PROBLEM: From the records below, extract only the lines running from the line with "When Fe5SiAs (P4/mmm)" to the line with "When W3Zn2CdAl6 (Fmmm)", both lines included, reproducing them exactly.

── GIVEN DATA

Calculated properties

When ZnPbAs2 (R3m) is calculated with DFT (r2SCAN), the ρ_calc is 6.598 g/cm³, the avg. NN distance rNN is 2.545 Å, the lattice parameter along the a axis is 4.216 Å, the cell length c is 20.72 Å and the ⟨d⟩ from the Pb site to its 4 NNs is 2.724 Å.

When Fe5SiAs (P4/mmm) is calculated with DFT-PBEsol, the ρ_calc is 7.631 g/cm³, the avg. NN distance rNN is 2.381 Å, the lattice parameter along the a axis is 3.699 Å, the cell length c is 6.079 Å and the average distance from the Fe site to its first coordination shell is 2.488 Å.

When Ga3BP4 (Cm) is calculated with DFT (r2SCAN), the ρ_calc is 3.982 g/cm³, the avg. NN distance rNN is 2.176 Å, the lattice parameter along the a axis is 13.71 Å, the b is 3.672 Å, the cell length c is 6.402 Å and the β (conventional cell) is 117.2 °.

We ran DFT (r2SCAN) on AuSn (I4/mmm) and found that its ρ_calc is 11.28 g/cm³, its avg. NN distance rNN is 2.801 Å, its lattice parameter along the a axis is 4.006 Å, its cell length c is 11.58 Å and its ⟨d⟩ from the Sn site to its 6 NNs is 2.888 Å. Experiment gives AuSn (NiAs type, P63/mmc) a density of 11.6 g/cm³.

When rhombohedral phosphorus is calculated with DFT-PBEsol, the ρ_calc is 3.406 g/cm³, the avg. NN distance rNN is 2.308 Å, the lattice parameter along the a axis is 3.441 Å, the cell length c is 8.838 Å and the ⟨d⟩ from the P site to its 6 NNs is 2.485 Å. In the lab, P (cubic P4, I-43m) shows a density of 1820 kg/m³ (298 K).

We ran DFT-PBEsol on Ag2SrO2 (C2/c) and found that its ρ_calc is 6.719 g/cm³, its avg. NN distance rNN is 2.130 Å and its β (conventional cell) is 126.9 °.

When W3Zn2CdAl6 (Fmmm) is calculated with DFT (r2SCAN), the ρ_calc is 8.738 g/cm³, the avg. NN distance rNN is 2.669 Å, the lattice parameter along the a axis is 5.415 Å, the b is 8.279 Å, the cell length c is 16.22 Å and the average distance d_avg from Zn to the 12 nearest atoms is 2.770 Å.

We ran DFT (r2SCAN) on SnPtS4 (Imma) and found that its ρ_calc is 5.501 g/cm³, its avg. NN distance rNN is 2.426 Å, its lattice parameter along the a axis is 7.146 Å, its b is 7.352 Å, its cell length c is 10.16 Å and its ⟨d⟩ from the S site to its 3 NNs is 2.484 Å.

We ran DFT (r2SCAN) on Pd3AuZn4 (P4/mmm) and found that its ρ_calc is 11.24 g/cm³, its avg. NN distance rNN is 2.651 Å, its lattice parameter along the a axis is 2.916 Å, its cell length c is 13.52 Å and its ⟨d⟩ from the Pd site to its 12 NNs is 2.729 Å.

When Ti3InN2 (P63/mmc) is calculated with DFT (r2SCAN), the ρ_calc is 6.256 g/cm³, the avg. NN distance rNN is 2.230 Å, the lattice parameter along the a axis is 3.052 Å, the cell length c is 18.85 Å and the ⟨d⟩ from the In site to its 12 NNs is 3.015 Å.

When PdAuAgIn2 (P3m1) is calculated with DFT (r2SCAN), the ρ_calc is 10.53 g/cm³, the avg. NN distance rNN is 2.774 Å, the lattice parameter along the a axis is 4.555 Å, the cell length c is 5.628 Å and the ⟨d⟩ from the Pd site to its 11 NNs is 2.909 Å.

We ran hybrid DFT (HSE06) on K6OSI2 (Fm-3m) and found that its ρ_calc is 2.471 g/cm³, its avg. NN distance rNN is 2.944 Å, its lattice parameter along the a axis is 11.30 Å and its average distance from the K site to its first coordination shell is 2.632 Å.

We ran r2SCAN+D3(BJ) on WRe2S5Te (P3m1) and found that its ρ_calc is 8.274 g/cm³, its avg. NN distance rNN is 2.430 Å, its lattice parameter along the a axis is 3.218 Å, its cell length c is 18.89 Å and its average distance from the Re site to its first coordination shell is 2.371 Å.

We ran DFT (r2SCAN) on Cd4S3Te (Cmmm) and found that its ρ_calc is 6.287 g/cm³, its avg. NN distance rNN is 2.766 Å, its lattice parameter along the a axis is 7.973 Å, its b is 11.25 Å, its cell length c is 3.966 Å and its ⟨d⟩ from the Cd site to its 6 NNs is 2.813 Å.

When famatinite Cu3SbS4 is calculated with DFT (r2SCAN), the ρ_calc is 4.723 g/cm³, the avg. NN distance rNN is 2.307 Å, the lattice parameter along the a axis is 5.371 Å, the cell length c is 10.74 Å and the ⟨d⟩ from the S site to its 4 NNs is 2.328 Å. Measurements on it find a density of 4.52 g/cm³ (famatinite) and a = 5.38 Å (X-ray powder photographs).

When silver tellurate (Ag2TeO4) (Fddd) is calculated with DFT-PBEsol, the ρ_calc is 6.272 g/cm³, the avg. NN distance rNN is 1.962 Å, the lattice parameter along the a axis is 6.244 Å, the b is 10.89 Å, the cell length c is 12.69 Å and the ⟨d⟩ from the Te site to its 4 NNs is 1.855 Å.

We ran DFT-PBEsol on MgAgSn (P63/mmc) and found that its ρ_calc is 6.658 g/cm³, its avg. NN distance rNN is 2.892 Å, its lattice parameter along the a axis is 4.809 Å, its cell length c is 6.249 Å and its ⟨d⟩ from the Mg site to its 12 NNs is 3.176 Å.

We ran DFT-PBEsol on Hf2TaNbC4 (Pmm2) and found that its ρ_calc is 12.20 g/cm³, its avg. NN distance rNN is 2.240 Å, its lattice parameter along the a axis is 3.190 Å, its b is 4.528 Å, its cell length c is 6.395 Å and its ⟨d⟩ from the Hf site to its 6 NNs is 2.277 Å.

We ran DFT-PBEsol on In3AlSb2Te6 (C2/m) and found that its ρ_calc is 6.447 g/cm³, its avg. NN distance rNN is 2.977 Å, its lattice parameter along the a axis is 7.502 Å, its b is 13.04 Å, its cell length c is 7.698 Å and its β (conventional cell) is 109.2 °.

When In2Ga2STe2Se (Pm) is calculated with r2SCAN+D3(BJ), the ρ_calc is 5.192 g/cm³, the avg. NN distance rNN is 2.521 Å, the lattice parameter along the a axis is 6.896 Å, the b is 3.992 Å, the cell length c is 8.949 Å and the β (conventional cell) is 107.3 °.

When LaGe2TaO8 (I-4m2) is calculated with DFT (r2SCAN), the ρ_calc is 6.481 g/cm³, the avg. NN distance rNN is 1.838 Å, the lattice parameter along the a axis is 6.986 Å, the cell length c is 6.228 Å and the ⟨d⟩ from the La site to its 8 NNs is 2.418 Å.

We ran DFT (r2SCAN) on iron telluride (FeTe) (Fm-3m) (remark: not the ground state) and found that its ρ_calc is 6.936 g/cm³, its avg. NN distance rNN is 2.800 Å, its lattice parameter along the a axis is 5.601 Å and its ⟨d⟩ from the Fe site to its 6 NNs is 2.800 Å. As measured, FeTe (P4/nmm) has a density of 6.8 g/cm³.

We ran DFT (r2SCAN) on MgTiAuZn (F-43m) and found that its ρ_calc is 8.429 g/cm³, its avg. NN distance rNN is 2.776 Å, its lattice parameter along the a axis is 6.412 Å and its ⟨d⟩ from the Ti site to its 8 NNs is 2.776 Å.

When L12 Pt3Sn is calculated with DFT (r2SCAN), the ρ_calc is 17.92 g/cm³, the avg. NN distance rNN is 2.846 Å, the lattice parameter along the a axis is 4.025 Å and the ⟨d⟩ from the Sn site to its 12 NNs is 2.846 Å. Experimentally, Pt3Sn (Pm-3m) has a = 4.01 Å (L1_2, 298 K).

────

EXERCISE SOLUTION:
When Fe5SiAs (P4/mmm) is calculated with DFT-PBEsol, the ρ_calc is 7.631 g/cm³, the avg. NN distance rNN is 2.381 Å, the lattice parameter along the a axis is 3.699 Å, the cell length c is 6.079 Å and the average distance from the Fe site to its first coordination shell is 2.488 Å.

When Ga3BP4 (Cm) is calculated with DFT (r2SCAN), the ρ_calc is 3.982 g/cm³, the avg. NN distance rNN is 2.176 Å, the lattice parameter along the a axis is 13.71 Å, the b is 3.672 Å, the cell length c is 6.402 Å and the β (conventional cell) is 117.2 °.

We ran DFT (r2SCAN) on AuSn (I4/mmm) and found that its ρ_calc is 11.28 g/cm³, its avg. NN distance rNN is 2.801 Å, its lattice parameter along the a axis is 4.006 Å, its cell length c is 11.58 Å and its ⟨d⟩ from the Sn site to its 6 NNs is 2.888 Å. Experiment gives AuSn (NiAs type, P63/mmc) a density of 11.6 g/cm³.

When rhombohedral phosphorus is calculated with DFT-PBEsol, the ρ_calc is 3.406 g/cm³, the avg. NN distance rNN is 2.308 Å, the lattice parameter along the a axis is 3.441 Å, the cell length c is 8.838 Å and the ⟨d⟩ from the P site to its 6 NNs is 2.485 Å. In the lab, P (cubic P4, I-43m) shows a density of 1820 kg/m³ (298 K).

We ran DFT-PBEsol on Ag2SrO2 (C2/c) and found that its ρ_calc is 6.719 g/cm³, its avg. NN distance rNN is 2.130 Å and its β (conventional cell) is 126.9 °.

When W3Zn2CdAl6 (Fmmm) is calculated with DFT (r2SCAN), the ρ_calc is 8.738 g/cm³, the avg. NN distance rNN is 2.669 Å, the lattice parameter along the a axis is 5.415 Å, the b is 8.279 Å, the cell length c is 16.22 Å and the average distance d_avg from Zn to the 12 nearest atoms is 2.770 Å.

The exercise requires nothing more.